One in five young people between the ages of 12 and 20 believe it's "normal" for a male to pressure a female into sexual acts, according to a new survey released on Thursday.
A research survey of 1000 young people around Australia conducted by health, relationships and behavioural change campaign The Line also showed that 22 per cent of participants believed it's a female's responsibility to make it very clear when sex isn't wanted.
As thousands of students head back to universities around the country for the 2017 academic year, The Line Digital Youth Committee member Callum Jones said it's time to inform them that pressuring someone into sexual activities without consent is never OK.

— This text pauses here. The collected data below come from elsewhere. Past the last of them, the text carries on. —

Relaxed structures: Im-3m Ta(110) on Fd-3m ZrMo2(111)

10 cells of Ta(110) on 3 of ZrMo2(111), with [1-13] along [10-1]; the film is strained by −0.3% and −2.3% in the plane and +1.4% along its normal. The learned potential PET-MAD placed the film on the substrate, for up to three pairs of terminations. DFT then relaxed up to 6 Å on each side of the interface, with the rest of the substrate held and the rest of the film rigid, and the same atoms of each slab alone.

The interface (Mo36Ta50Zr18), relaxed in r2SCAN+rVV10:
104
Lattice="5.3648 0 0 -2.6824 13.9382 0 0 0 35.84" pbc="T T F"
Zr 2.689 1.557 6.547
Zr 0.007 6.204 6.547
Zr 2.689 10.85 6.547
Mo 0.005 -0.001 7.02
Mo 2.687 4.645 7.02
Mo 0.005 9.291 7.02
Zr 0.008 3.098 7.486
Zr 2.69 7.745 7.486
Zr 0.007 12.39 7.486
Mo 1.349 0.776 9.085
Mo 4.027 0.776 9.089
Mo 2.687 3.094 9.087
Mo 1.345 5.422 9.089
Mo 4.031 5.422 9.085
Mo 0.004 7.74 9.087
Mo -1.337 10.068 9.089
Mo 1.349 10.068 9.085
Mo 2.687 12.386 9.087
Zr 0.002 3.099 10.719
Zr 2.684 7.745 10.719
Zr 0.002 12.391 10.719
Mo 2.683 1.549 11.245
Mo 0 6.195 11.245
Mo 2.683 10.841 11.245
Zr 0 0 11.798
Zr 2.682 4.646 11.798
Zr 0 9.292 11.798
Mo 1.329 2.316 13.423
Mo 4.009 2.315 13.423
Mo 0.007 4.651 13.426
Mo -1.321 6.973 13.433
Mo 1.36 6.982 13.426
Mo 2.696 9.306 13.453
Mo -1.355 11.606 13.463
Mo 1.338 11.611 13.454
Mo -0.025 13.93 13.45
Zr 2.698 4.654 15.059
Zr 0.03 9.294 15.085
Zr 2.626 13.93 15.091
Mo -0.021 3.105 15.584
Mo 2.743 7.756 15.612
Mo -0.053 12.385 15.631
Zr 2.587 1.565 16.17
Zr 0.064 6.183 16.158
Zr 2.674 10.845 16.27
Mo -0.144 1.601 17.757
Mo 1.334 3.887 17.772
Mo 3.994 3.878 17.753
Mo 2.796 6.148 17.752
Mo -1.067 8.411 17.807
Mo 1.566 8.5 17.803
Mo -0.031 10.802 17.803
Mo -1.631 13.199 17.782
Mo 1.056 13.304 17.818
Ta 2.438 1.722 19.485
Ta 0.187 6.033 19.467
Ta -1.588 10.192 20.011
Ta 1.524 11.513 19.995
Ta 4.895 0.343 20.14
Ta -0.093 3.181 20.149
Ta 2.742 4.595 20.115
Ta 3.11 7.436 20.164
Ta 0.688 8.813 20.199
Ta -0.744 12.887 20.195
Ta 4.273 5.282 22.348
Ta 0.873 1.14 22.385
Ta 3.736 2.483 22.36
Ta 1.328 3.886 22.441
Ta 1.765 6.632 22.395
Ta 2.369 9.456 22.433
Ta -0.028 10.857 22.444
Ta 2.944 12.253 22.428
Ta 0.6 13.645 22.448
Ta -0.647 8.065 22.462
Ta 4.671 0.399 24.788
Ta 2.257 1.792 24.788
Ta -0.158 3.186 24.788
Ta 2.793 4.58 24.788
Ta 0.379 5.974 24.788
Ta 3.33 7.368 24.788
Ta 0.915 8.761 24.788
Ta -1.499 10.155 24.788
Ta 1.452 11.549 24.788
Ta -0.962 12.943 24.788
Ta 0.781 1.096 27.177
Ta 3.732 2.49 27.177
Ta 1.317 3.884 27.177
Ta 4.268 5.277 27.177
Ta 1.854 6.671 27.177
Ta -0.56 8.065 27.177
Ta 2.39 9.459 27.177
Ta -0.024 10.853 27.177
Ta 2.927 12.247 27.177
Ta 0.513 13.64 27.177
Ta 4.669 0.395 29.417
Ta 2.255 1.789 29.417
Ta -0.159 3.183 29.417
Ta 2.792 4.576 29.417
Ta 0.378 5.97 29.417
Ta 3.328 7.364 29.417
Ta 0.914 8.758 29.417
Ta -1.5 10.152 29.417
Ta 1.451 11.546 29.417
Ta -0.964 12.939 29.417

The strained slab of Im-3m Ta(110) alone (Ta50), relaxed in r2SCAN+rVV10:
50
Lattice="5.3648 0 0 -2.6824 13.9382 0 0 0 22.4" pbc="T T F"
Ta 4.672 0.393 6.579
Ta 2.257 1.787 6.579
Ta -0.157 3.181 6.579
Ta 2.794 4.574 6.579
Ta 0.38 5.968 6.579
Ta 3.331 7.362 6.579
Ta 0.916 8.756 6.579
Ta -1.498 10.15 6.579
Ta 1.453 11.543 6.579
Ta -0.961 12.937 6.579
Ta 0.782 1.089 8.85
Ta 3.733 2.483 8.85
Ta 1.319 3.877 8.85
Ta 4.269 5.271 8.85
Ta 1.855 6.665 8.85
Ta -0.559 8.058 8.85
Ta 2.392 9.452 8.85
Ta -0.023 10.846 8.85
Ta 2.928 12.24 8.85
Ta 0.514 13.634 8.85
Ta 4.672 0.393 11.201
Ta 2.258 1.786 11.201
Ta -0.156 3.18 11.201
Ta 2.794 4.574 11.201
Ta 0.38 5.968 11.201
Ta 3.331 7.362 11.201
Ta 0.917 8.755 11.201
Ta -1.498 10.149 11.201
Ta 1.453 11.543 11.201
Ta -0.961 12.937 11.201
Ta 0.782 1.09 13.59
Ta 3.733 2.484 13.59
Ta 1.319 3.878 13.59
Ta 4.269 5.271 13.59
Ta 1.855 6.665 13.59
Ta -0.559 8.059 13.59
Ta 2.392 9.453 13.59
Ta -0.023 10.847 13.59
Ta 2.928 12.241 13.59
Ta 0.514 13.634 13.59
Ta 4.671 0.389 15.83
Ta 2.256 1.783 15.83
Ta -0.158 3.176 15.83
Ta 2.793 4.57 15.83
Ta 0.379 5.964 15.83
Ta 3.329 7.358 15.83
Ta 0.915 8.752 15.83
Ta -1.499 10.146 15.83
Ta 1.452 11.54 15.83
Ta -0.962 12.933 15.83

The interface (Mo36Ta50Zr18), relaxed in r2SCAN+rVV10:
104
Lattice="5.3648 0 0 -2.6824 13.9382 0 0 0 35.84" pbc="T T F"
Mo 1.292 0.746 6.683
Mo 4.067 0.745 6.678
Mo 2.677 3.151 6.691
Mo 1.385 5.391 6.678
Mo 3.974 5.392 6.683
Mo -0.005 7.797 6.691
Mo -1.298 10.037 6.678
Mo 1.292 10.038 6.683
Mo 2.677 12.443 6.691
Zr -0.001 3.099 8.135
Zr 2.681 7.745 8.135
Zr -0.001 12.391 8.135
Mo 2.682 1.55 8.72
Mo 0 6.196 8.72
Mo 2.682 10.842 8.72
Zr 5.362 0.002 9.276
Zr 2.68 4.648 9.276
Zr -0.003 9.294 9.276
Mo 1.339 2.323 10.87
Mo 4.025 2.323 10.87
Mo -0.002 4.641 10.867
Mo 1.342 6.969 10.87
Mo 4.022 6.969 10.87
Mo 2.68 9.287 10.867
Mo -1.34 11.615 10.87
Mo 1.339 11.615 10.87
Mo -0.002 13.933 10.867
Zr 0 0 12.512
Zr 2.682 4.646 12.512
Zr 0 9.292 12.512
Mo 0.007 3.095 13.036
Mo 2.676 7.743 13.045
Mo 0.005 12.39 13.036
Zr 2.696 1.545 13.606
Zr -0.019 6.192 13.614
Zr 2.686 10.842 13.613
Mo 0.027 1.52 15.231
Mo 1.339 3.874 15.226
Mo 3.999 3.872 15.199
Mo 2.629 6.186 15.241
Mo -1.361 8.53 15.243
Mo 1.294 8.534 15.214
Mo -0.002 10.833 15.212
Mo -1.326 13.165 15.228
Mo 1.389 13.174 15.226
Zr 2.732 1.546 16.892
Zr -0.117 6.189 16.919
Zr 2.69 10.856 16.956
Mo 2.583 4.691 17.54
Zr 0.002 3.06 17.638
Mo -0.102 9.307 17.575
Zr 0.057 12.364 17.63
Mo -2.563 13.914 17.608
Zr 2.506 7.8 17.656
Ta 1.888 0.451 19.798
Ta 2.506 3.217 19.796
Ta 1.193 10.16 19.789
Ta 0.147 4.626 19.898
Ta 3.136 5.991 19.879
Ta 0.611 7.382 19.856
Ta -1.667 8.867 19.923
Ta -1.299 11.575 19.92
Ta 1.685 12.945 19.907
Ta 4.806 1.72 19.964
Ta 3.995 3.903 22.236
Ta 1.586 5.31 22.248
Ta -0.818 6.681 22.245
Ta 2.13 8.084 22.245
Ta -0.275 9.495 22.238
Ta 2.639 10.869 22.245
Ta 0.221 12.28 22.248
Ta -2.205 13.672 22.234
Ta 3.393 1.13 22.256
Ta 1.012 2.526 22.263
Ta 1.971 0.427 24.602
Ta 4.922 1.821 24.602
Ta 2.508 3.215 24.602
Ta 0.094 4.608 24.602
Ta 3.044 6.002 24.602
Ta 0.63 7.396 24.602
Ta 3.581 8.79 24.602
Ta 1.167 10.184 24.602
Ta -1.248 11.578 24.602
Ta 1.703 12.971 24.602
Ta 3.446 1.125 26.99
Ta 1.032 2.518 26.99
Ta 3.983 3.912 26.99
Ta 1.569 5.306 26.99
Ta -0.846 6.7 26.99
Ta 2.105 8.094 26.99
Ta -0.309 9.487 26.99
Ta 2.642 10.881 26.99
Ta 0.227 12.275 26.99
Ta -2.187 13.669 26.99
Ta 1.97 0.423 29.23
Ta 4.92 1.817 29.23
Ta 2.506 3.211 29.23
Ta 0.092 4.605 29.23
Ta 3.043 5.999 29.23
Ta 0.629 7.392 29.23
Ta 3.579 8.786 29.23
Ta 1.165 10.18 29.23
Ta -1.249 11.574 29.23
Ta 1.702 12.968 29.23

"It's far from a crime to engage in sexual activity, but gaining consent must be mutual and continuous if we are to bring down the high rates of reported sexual assaults at universities across Australia," he said.
"From rapes in dorm rooms and bushes to being molested in corridors, female students have reported many horrifying incidents of sexual assault.
"This is why The Line is engaging with University students during [Orientation Week] to encourage people to understand what makes a relationship healthy and respectful, even if the relationship only lasts a night."
Campaign manager Nicola Weston also said this year's survey has shown a notable change from when The Line first started its research, in terms of attitudes when it comes to young people and relationships.
"Over the past thirteen months, there has been a measurable decrease, from 42 per cent to 29 per cent, in the number of young people who think that most females could leave a violent relationship if they wanted to," she said.
"Unfortunately, some victim blaming attitudes still exist with 1 in 5 young people believing that if a female is drunk or affected by drugs, she is at least partly responsible for unwanted sex, and 28 per cent believing it is hard to be respectful of a female who wears revealing clothing."
According to Weston, the change in attitude needs to come from perpetrators, rather than the responsibility being placed onto young victims of sexual assault.
"For too long, it's been the responsibility of victims to keep themselves safe. It's not the responsibility of the people being hurt to alter their behaviour, that's not where change needs to happen. It's the responsibility of people who think it's OK to be violent or controlling to change their behaviour," she said.
"The onus must always be on a perpetrator of assault, sexual or otherwise. It's about saying, when it comes to relationships, learn where the line is as the only one responsible for your behaviour if you cross it is you."